_What to produce_
The response must consist of the complete listing below, reproduced without alteration.

_Given data_

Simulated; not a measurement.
{"formula": "HfPdAl", "space_group": "P-62m", "property": "Bader charges", "method": {"name": "r²SCAN, with Bader's analysis of the density", "program": "our DFT code", "known_error": "In our tests on over 100 crystals, our DFT code's and VASP's mean charges of an element differed by 0.01 e in the median, and by about 0.3 e at most, in perchlorates, where our DFT code's match a calculation with all the electrons."}, "notes": ["Sites are numbered by element in the order of the structure's list, and are given only where an element's atoms differ by 0.05 e or more.", "A Bader charge is not an oxidation state: in a salt it's usually smaller, and in an alloy it also counts how the atoms share the space.", "Our own script averages the atoms' charges, and gives any maximum of the density on a bond between two like atoms of a non-metal or metalloid to those atoms.", "Electrons between the atoms, as in an electride, count as an atom's unless the density has a maximum there.", "The values leave out spin–orbit coupling."], "structure": {"cell": {"a": 7.167, "c": 3.502}, "sites": [["Hf", "3f", 0.402, 0, 0], ["Pd", "1a", 0, 0, 0], ["Pd", "2d", "1/3", "2/3", 0.5], ["Al", "3g", 0.7414, 0, 0.5]], "relaxed_in": "r²SCAN", "starting_structure": "a calculated one from the Alexandria database"}, "values": {"mean_charges_e": {"Hf": 1.64, "Pd": -2.75, "Al": 1.11}, "charges_of_unlike_sites_e": {"Pd1": -3.16, "Pd2": -2.55}, "mean_basin_volumes_Å3": {"Hf": 14.4, "Pd": 26.9, "Al": 10.6}}, "ground_state": {"method": "r²SCAN", "program": "our DFT code", "energy_above_hull_meV_per_atom": 0, "magnetic_order": "none"}, "run_times": {"this_property": ["Our DFT code, r²SCAN single point with Bader charges (9 atoms, 686 k-points): 34 s on 4 vCPUs (AMD EPYC)."]}}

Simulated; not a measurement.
{"formula": "Ca2GeS3", "space_group": "Immm", "property": "electric field gradients and quadrupole couplings", "method": {"name": "r²SCAN", "program": "dft", "known_error": "In our tests on 74 crystals, 83 quadrupole couplings of various elements lay typically 10% from the measured ones, and within 25% four times in five, though small ones can be far off."}, "notes": ["The gradients are for atoms at rest. Vzz is the tensor's principal value of largest size. A coupling is the size of eQVzz/h, for the isotope's tabulated quadrupole moment Q (Stone, IAEA, INDC(NDS)-0833, 2021). A site's number counts its element's sites in the structure's order.", "The remaining notes are on the crystal's structure and ground state.", "The gap in r²SCAN is typically 20 to 30% too narrow, by our tests."], "structure": {"cell": {"a": 3.977, "b": 5.61, "c": 11.949}, "sites": [["Ca", "4i", 0, 0, 0.3341], ["Ge", "2a", 0, 0, 0], ["S", "2d", 0.5, 0, 0.5], ["S", "4j", 0.5, 0, 0.1624]], "relaxed_in": "r²SCAN", "starting_structure": "a calculated one from the Alexandria database"}, "values": {"sites": {"Ca": {"Vzz_1e21_V_per_m2": -0.45, "asymmetry": 0.32, "isotope": "43Ca", "quadrupole_coupling_size_MHz": 0.444, "highest_NQR_line_MHz": 0.094}, "Ge": {"Vzz_1e21_V_per_m2": -0.91, "asymmetry": 0.6, "isotope": "73Ge", "quadrupole_coupling_size_MHz": 4.32, "highest_NQR_line_MHz": 0.698}, "S1": {"Vzz_1e21_V_per_m2": 8.92, "asymmetry": 0.05, "Vzz_axis": "along b (towards a neighbouring Ge)", "isotope": "33S", "quadrupole_coupling_size_MHz": 15.0, "highest_NQR_line_MHz": 7.49}, "S2": {"Vzz_1e21_V_per_m2": -4.29, "asymmetry": 0.0, "Vzz_axis": "along b (towards a neighbouring Ca)", "isotope": "33S", "quadrupole_coupling_size_MHz": 7.19, "highest_NQR_line_MHz": 3.6}}}, "ground_state": {"method": "r²SCAN", "program": "dft", "energy_above_hull_meV_per_atom": 107, "magnetic_order": "none"}, "notes_on_the_results": {"notes": ["By Löwdin's projections, S1's p orbital along the axis of Vzz holds 1.44 electrons, and the two across it 1.69 each on average; S2's p orbital along the axis of Vzz holds 1.69 electrons, and the two across it 1.57 each on average. These counts move charge from anions to cations, so they compare only between sites with like neighbours, and to about 0.03 electron. In our tests such counts followed large changes of a gradient, but not always those of about 10%."]}, "run_times": {"this_property": ["r²SCAN single point with electric field gradients (6 atoms, 320 k-points): 7 s on 4 vCPUs (AMD EPYC).", "r²SCAN single point (6 atoms, 320 k-points): 9 s on 4 vCPUs (AMD EPYC).", "Together these used 64 vCPU-seconds."]}}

_Answer to the exercise_
Simulated; not a measurement.
{"formula": "HfPdAl", "space_group": "P-62m", "property": "Bader charges", "method": {"name": "r²SCAN, with Bader's analysis of the density", "program": "our DFT code", "known_error": "In our tests on over 100 crystals, our DFT code's and VASP's mean charges of an element differed by 0.01 e in the median, and by about 0.3 e at most, in perchlorates, where our DFT code's match a calculation with all the electrons."}, "notes": ["Sites are numbered by element in the order of the structure's list, and are given only where an element's atoms differ by 0.05 e or more.", "A Bader charge is not an oxidation state: in a salt it's usually smaller, and in an alloy it also counts how the atoms share the space.", "Our own script averages the atoms' charges, and gives any maximum of the density on a bond between two like atoms of a non-metal or metalloid to those atoms.", "Electrons between the atoms, as in an electride, count as an atom's unless the density has a maximum there.", "The values leave out spin–orbit coupling."], "structure": {"cell": {"a": 7.167, "c": 3.502}, "sites": [["Hf", "3f", 0.402, 0, 0], ["Pd", "1a", 0, 0, 0], ["Pd", "2d", "1/3", "2/3", 0.5], ["Al", "3g", 0.7414, 0, 0.5]], "relaxed_in": "r²SCAN", "starting_structure": "a calculated one from the Alexandria database"}, "values": {"mean_charges_e": {"Hf": 1.64, "Pd": -2.75, "Al": 1.11}, "charges_of_unlike_sites_e": {"Pd1": -3.16, "Pd2": -2.55}, "mean_basin_volumes_Å3": {"Hf": 14.4, "Pd": 26.9, "Al": 10.6}}, "ground_state": {"method": "r²SCAN", "program": "our DFT code", "energy_above_hull_meV_per_atom": 0, "magnetic_order": "none"}, "run_times": {"this_property": ["Our DFT code, r²SCAN single point with Bader charges (9 atoms, 686 k-points): 34 s on 4 vCPUs (AMD EPYC)."]}}

Simulated; not a measurement.
{"formula": "Ca2GeS3", "space_group": "Immm", "property": "electric field gradients and quadrupole couplings", "method": {"name": "r²SCAN", "program": "dft", "known_error": "In our tests on 74 crystals, 83 quadrupole couplings of various elements lay typically 10% from the measured ones, and within 25% four times in five, though small ones can be far off."}, "notes": ["The gradients are for atoms at rest. Vzz is the tensor's principal value of largest size. A coupling is the size of eQVzz/h, for the isotope's tabulated quadrupole moment Q (Stone, IAEA, INDC(NDS)-0833, 2021). A site's number counts its element's sites in the structure's order.", "The remaining notes are on the crystal's structure and ground state.", "The gap in r²SCAN is typically 20 to 30% too narrow, by our tests."], "structure": {"cell": {"a": 3.977, "b": 5.61, "c": 11.949}, "sites": [["Ca", "4i", 0, 0, 0.3341], ["Ge", "2a", 0, 0, 0], ["S", "2d", 0.5, 0, 0.5], ["S", "4j", 0.5, 0, 0.1624]], "relaxed_in": "r²SCAN", "starting_structure": "a calculated one from the Alexandria database"}, "values": {"sites": {"Ca": {"Vzz_1e21_V_per_m2": -0.45, "asymmetry": 0.32, "isotope": "43Ca", "quadrupole_coupling_size_MHz": 0.444, "highest_NQR_line_MHz": 0.094}, "Ge": {"Vzz_1e21_V_per_m2": -0.91, "asymmetry": 0.6, "isotope": "73Ge", "quadrupole_coupling_size_MHz": 4.32, "highest_NQR_line_MHz": 0.698}, "S1": {"Vzz_1e21_V_per_m2": 8.92, "asymmetry": 0.05, "Vzz_axis": "along b (towards a neighbouring Ge)", "isotope": "33S", "quadrupole_coupling_size_MHz": 15.0, "highest_NQR_line_MHz": 7.49}, "S2": {"Vzz_1e21_V_per_m2": -4.29, "asymmetry": 0.0, "Vzz_axis": "along b (towards a neighbouring Ca)", "isotope": "33S", "quadrupole_coupling_size_MHz": 7.19, "highest_NQR_line_MHz": 3.6}}}, "ground_state": {"method": "r²SCAN", "program": "dft", "energy_above_hull_meV_per_atom": 107, "magnetic_order": "none"}, "notes_on_the_results": {"notes": ["By Löwdin's projections, S1's p orbital along the axis of Vzz holds 1.44 electrons, and the two across it 1.69 each on average; S2's p orbital along the axis of Vzz holds 1.69 electrons, and the two across it 1.57 each on average. These counts move charge from anions to cations, so they compare only between sites with like neighbours, and to about 0.03 electron. In our tests such counts followed large changes of a gradient, but not always those of about 10%."]}, "run_times": {"this_property": ["r²SCAN single point with electric field gradients (6 atoms, 320 k-points): 7 s on 4 vCPUs (AMD EPYC).", "r²SCAN single point (6 atoms, 320 k-points): 9 s on 4 vCPUs (AMD EPYC).", "Together these used 64 vCPU-seconds."]}}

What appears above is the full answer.